This is a training and capacity building event co-organised by the Administrative Data Research Centre England (ADRC_E) and the Consumer Data Research Centre (CDRC).

This short course is designed to give participants a practical introduction to data linkage and is aimed at researchers either intending to use data linkage themselves or those who want to understand more about the process so that they can analyse linked data. Introduction to Data Linkage will cover examples of the uses of data linkage, data preparation, and methods for linkage (including deterministic and probabilistic approaches and privacy-preserving linkage).

The main focus of this course will be health data, although the concepts will apply to many other areas. This course includes a mixture of lectures and practical sessions that will enable participants to put theory into practice.

We recommend this course is booked in conjunction with the separate course ‘Evaluating linkage quality for the analysis of linked data’ on the 11 May 2018, which will cover processing of linked data, concepts of linkage error and bias, and handling linkage error in analysis. It can also be booked as a separate one day course.

Target Audience:
The course is aimed at researchers who need to gain an understanding of data linkage techniques and of how to analyse linked data. The course provides an introduction to data linkage theory and methods for those who might be using linked data in their own work. Participants may be academic researchers in the social and health sciences or may work in government, survey agencies, official statistics, for charities or the private sector.

The course does not assume any prior knowledge of data linkage. Some experience of using Excel or other software will be useful for the practical session.

Course content:

- Overview of data linkage (data linkage systems, benefits of data linkage, types of projects)

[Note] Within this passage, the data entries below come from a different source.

First-principles data

Fe1 Te1 Ti1 in F-43m by r2SCAN => formation energy -0.4 eV per atom
delta-aluminum oxyhydroxide in Pmn2<sub>1</sub> by PBE0 => formation energy -2.4 eV per atom [experiment: Al2O3(H2O) (boehmite, Cmcm): formation enthalpy = -1975.4 kJ/mol (298 K)]
Be1 Cr1 F4 Hg1 in P4/n by r²SCAN+U => formation energy -2.6 eV per atom
Al3 Br15 La2 in R32 by r2SCAN => formation energy -1.7 eV per atom
GdCoIn5 in P4/mmm by r2SCAN => formation energy -0.3 eV per atom
Al4 Ce1 Ge2 Ni2 in P-3m1 by r2SCAN => formation energy -0.6 eV per atom
Co1 Mn1 O3 in R-3 by r²SCAN+rVV10 => formation energy -1.8 eV per atom
As1 Li1 Sr1 in P4/nmm by PBE => formation energy -1.0 eV per atom
Co1 Cs1 Fe1 O4 in I-4 by r2SCAN => formation energy -1.5 eV per atom
BaCuSeI in Cc by r²SCAN+rVV10 => formation energy -1.3 eV per atom
GaV2O5 in Cc by r²SCAN+U => formation energy -2.4 eV per atom
TlI-type silver chloride in Cmcm by r2SCAN => formation energy -0.6 eV per atom [experiment: AgCl (Fm-3m): formation enthalpy = -127.07 kJ/mol (298.15 K)]
P1 S1 Y2 in R-3m by r2SCAN => formation energy -2.1 eV per atom
SnO in Pbca by r²SCAN+rVV10 => formation energy -1.4 eV per atom [experiment: SnO (P4/nmm): formation enthalpy = -68.4 kcal/mol, or -1.48 eV/atom (single crystal, 298 K)]
F1 Se1 Tl3 in P2<sub>1</sub>/m by r2SCAN => formation energy -1.0 eV per atom
Bi1 Br1 O2 Sr1 in P4/mmm by r²SCAN+rVV10 => formation energy -2.1 eV per atom
B2 Co3 Ti1 in P6/mmm by r2SCAN => formation energy -0.4 eV per atom
Fe1 Ni4 Zr1 in F-43m by r2SCAN => formation energy -0.3 eV per atom
KLi2P in Pmmn by LAK => formation energy -0.7 eV per atom
Sr2Zn2As3 in C2/m by r2SCAN => formation energy -1.0 eV per atom
alpha-boron oxide, without spin polarization by r2SCAN => formation energy -2.5 eV per atom [experiment: B2O3 (α (hexagonal), P3121): formation enthalpy = -1272.8 kJ/mol (single crystal)]
La3MnN5 in I4/mcm by PBE => formation energy -1.0 eV per atom
RbLuMg3Se5 in P63mc by r2SCAN => formation energy -1.6 eV per atom
K2 Sb2 Sn1 Te6 in P-31m by r2SCAN => formation energy -0.5 eV per atom
C1 Cr2 N1 in P-6m2 by PBE => formation energy -0.3 eV per atom
yttrium borate (YBO<sub>3</sub>) in Cmcm by r²SCAN+U => formation energy -3.4 eV per atom
Rb2AgMnCl6 in I4/mmm by PBE => formation energy -1.4 eV per atom
Co1 Si1 Te1 in P2<sub>1</sub>/c by r2SCAN => formation energy -0.1 eV per atom
Se4 Si1 Zn2 in I-42m by r²SCANh => formation energy -0.7 eV per atom
Al2 Tc1 in I4/mmm by r2SCAN => formation energy -0.5 eV per atom
La3 Sb1 Se3 in R3c by r²SCAN+rVV10 => formation energy -2.1 eV per atom
Ni1 Sr1 in P6<sub>3</sub>/mmc by r2SCAN => formation energy 0.0 eV per atom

Calculated properties

Compound; Space group; Functional; Remark; Volume [Å³/atom]
NbGaF6; P312; DFT-PBEsol; doubtful; 18.6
1. theta-tantalum(III) nitride: DFT (PBEsol) (remark: without LO-TO splitting) ω_max(Γ) 554 cm-1
2. rhombohedral Sn3Si4Ge7 in R3m, R3m ordered phase, 29% dissimilar pairs: GFN1-xTB (tight binding) (remark: without LO-TO splitting) ω_max(Γ) 345 cm-1
3. trigonal WMoSe2Te2 in P3m1, -1.6% uniaxial strain parallel to [1-100]: PBE+D3(BJ) (remark: without LO-TO splitting) ω_max(Γ) 322 cm-1
4. trigonal ordered Sn0.2Si0.8C in P3m1, (11-20)-plane biaxial strain: +1.5%: GFN1-xTB (tight binding) (remark: without LO-TO splitting) ω_max(Γ) 829 cm-1
5. rock-salt AgF in Fm-3m, +2.4% uniaxial strain along [001], other dimensions held: optB88-vdW (remark: doubtful; without LO-TO splitting) ω_max(Γ) 165 cm-1 [experimental value: unstrained AgF (Fm-3m): zone-centre TO phonon = 176 cm⁻¹ (low temperature)]
6. orthorhombic ordered GaP0.25As0.75 in Amm2: r2SCAN meta-GGA (remark: without LO-TO splitting) ω_max(Γ) 345 cm-1
7. rhombohedral CaAl2TiO6 in R32: DFT (PBE) (remark: without LO-TO splitting) ω_max(Γ) 784 cm-1
8. tetragonal CuO (copper monoxide) in P4_2/mmc: PET-OMAD-S (machine-learned potential) (remark: without LO-TO splitting) ω_max(Γ) 527 cm-1 [experimental value: CuO (monoclinic (tenorite), C2/c): highest zone-centre phonon = 625 cm⁻¹ (powder, 300 K, Raman spectroscopy)]
9. tetragonal RbAgO in P4/nmm: SevenNet-l3i5+D3(BJ) (machine-learned potential) (remark: doubtful: it relaxed to a cell whose proportions differ from the given one's by over 8%; without LO-TO splitting) ω_max(Γ) 602 cm-1
10. PbMnO3 in P63/mmc: DFT (PBE) (remark: without LO-TO splitting) ω_max(Γ) 644 cm-1
11. cubic perovskite rubidium magnesium trifluoride in Pm-3m: DFT (PBE) (remark: without LO-TO splitting) ω_max(Γ) 362 cm-1
12. In3GaN4 in Pm, +3.6% shear strain between [010] and [100]: DFT (PBEsol) (remark: without LO-TO splitting) ω_max(Γ) 610 cm-1
13. rock salt titanium(IV) carbide: r2SCAN meta-GGA (remark: without LO-TO splitting) ω_max(Γ) 510 cm-1
14. NiAs-type aluminium arsenide in P6_3/mmc: DFT (PBEsol) (remark: without LO-TO splitting) ω_max(Γ) 383 cm-1 [experimental value: AlAs (zinc blende, F-43m): highest zone-centre phonon = 363 cm⁻¹ (Raman)]
15. vacancy-ordered double perovskite cesium hexaiodoplatinate(IV): r2SCAN meta-GGA (remark: without LO-TO splitting) ω_max(Γ) 174 cm-1 [experimental value: highest zone-centre phonon = 180 cm⁻¹ (powder, far-infrared ATR-FTIR)]
16. orthorhombic Mg2GeZnO4 in Amm2: MACE-MPA-0 (machine-learned potential) (remark: without LO-TO splitting) ω_max(Γ) 536 cm-1
17. hexagonal ordered Sc0.5Al0.5N in P-6m2, at the lattice parameters of InAlN2: DFT-LDA (remark: without LO-TO splitting) ω_max(Γ) 641 cm-1
18. monoclinic YSc3AlN5 in Cm: PET-OMAD-S (machine-learned potential) (remark: without LO-TO splitting) ω_max(Γ) 659 cm-1
19. alpha-quartz silicon(IV) oxide in P3_221, (0001)-plane biaxial strain: +2%: DFT (PBE) (remark: without LO-TO splitting) ω_max(Γ) 1142 cm-1 [experimental value: unstrained SiO2 (P3221): highest zone-centre phonon = 1157 cm⁻¹ (1.5 K, infrared reflectivity fit)]
20. tetragonal ordered In0.5Al0.5P in P-4m2, -1.5% biaxial strain in (001), no Poisson relaxation: DFT (PBEsol) (remark: without LO-TO splitting) ω_max(Γ) 432 cm-1
21. AuAlS2 in P63/mmc: DFT (PBE) (remark: without LO-TO splitting) ω_max(Γ) 482 cm-1
22. CuAu-type In0.5Ga0.5As: PET-OMAD-S (machine-learned potential) (remark: without LO-TO splitting) ω_max(Γ) 236 cm-1
23. orthorhombic Ga2AlAs3 in Imm2, (001)-plane biaxial strain: -1.6%: PBE+D3(BJ) (remark: without LO-TO splitting) ω_max(Γ) 373 cm-1
24. hexagonal RbTlTe2 in P6_3/mmc: WC (remark: without LO-TO splitting) ω_max(Γ) 123 cm-1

- Linkage methods (deterministic and probabilistic, privacy-preserving)

- The linkage process (data preparation, blocking, classification)

- Overview of linkage error

- Practical sessions

Learning outcomes:

- Understand the background and theory of data linkage methods

- Prepare data for linkage

- Perform deterministic and probabilistic linkage

Course outline:

- Introduction

- Preparing data for linkage

- Deterministic linkage, privacy-preserving linkage

- Linkage error

- Advanced linkage methods including probabilistic linkage

- Practical session

- Multiple files and emerging methods